James Tynion IV’s story, “Maps’ Day Out,” begins at a diner in Gotham City. Maps tries to convince Colton to help her carry out a plan that would let her not only meet Batman but also partner with him in fighting crime. After being given $100, Colton goes with Maps to the Gotham City Police Department. He enters with a backpack, playing dumb and stating that he found a backpack filled with smoke bombs. Colton “accidentally” trips and falls, dropping smoke bombs which create a diversion for Maps to run up the fire stairway.

 

On the rooftop, Maps discovers the Bat-signal. She joyfully turns it on and sits to await Batman’s arrival. After awhile, Maps accidentally falls asleep. She wakes up to find herself lying on her bed with the Batman drawings spread out. One of them had new writing on it, “Love the drawings!” with a Bat-signal signed below.

 

Not buying that Batman would do such a thing, we see Damian annoyed by the apparent fictitious nature of the stories in Maps’ yearbook. Talking to himself leads Pomeline to enter the room to see whose there. Robin quickly closes the yearbook and takes off through the window telling Pomeline that he needs it in order to protect the city. Olive walks in the room only to see Pomeline gazing at Robin swinging through the trees. Olive oddly isn’t too shocked that Robin would take the yearbook.

 

The remainder of the book, we are in Ken Niimura’s world, “Boring Sundays.” Maps narrates the story as she attempts to find something to do on a Sunday. She visits each of her friends, attempting to find something to do only to strike out each time. Just as she’s at her breaking point, Maps thinks of a way to turn her boring Sunday into an adventure.

 

We see Maps go into the forest near Gotham Academy and stumbles upon a time capsule. She brings it to Olive and opens it to find candies, a map and a letter from the first year of the school was open: 1779. The author tells of a terrible secret that they had discovered and buried the object at a certain place indicated on the map due to being afraid of the possible consequences they may encounter. The group decides to solve the mystery as the Detective Club. They agree to go get their tools and resources and meet back in half an hour.

 

As everyone leaves except Maps, Olive remembers that she left something in the room. She returns only to discover Maps with a quill and ink writing more letters.
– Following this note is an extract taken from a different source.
Relaxed structures: BaTiPb2O6

In BaTiPb2O6, every Ba atom was replaced by Ca or Sr. Each began in the structure of BaTiPb2O6, and the atoms and the lattice relaxed within its symmetry.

Although Maps fears Olive will be upset about her making the whole thing up, she is quickly please that Olive wants to join in and make the story better.

 

Art: Oddly enough, of the three art teams on this issue, I think I enjoyed Adam Archer’s work on the main story the least. Whether it’s his Pencils or Colors or Sandra Hope’s Inks, overall, their scenes seem too cloudy although I get it: the sun was out and shining into the room. However, Christian Wildgoose and Serge Lapointe’s work on “Maps’ Day Out” was excellent. I especially loved Maps’ sketch of Batman (in a Dark Knight Returns pose) and her alongside him as Robin. While Ken Niimura’s art could be seen by some as too far outside the DC design pallet, I found it to be uniquely fun. Perhaps it reminded me a little of one of my childhood-favorite shows “Doug.”

 

Final Thoughts: With two more issues in the Yearbook arc as well as technically in this series (will return in the fall as Gotham Academy: The Next Semester), I’m optimistic for the final two issues. Again, there’s still not much of an arc per se but rather a compilation of short stories with the gang written and drawn by lesser known artists. Those at the helm of this book clearly have an appreciation for The Batman Universe and characters deep within the history which is why I always enjoy reading Gotham Academy.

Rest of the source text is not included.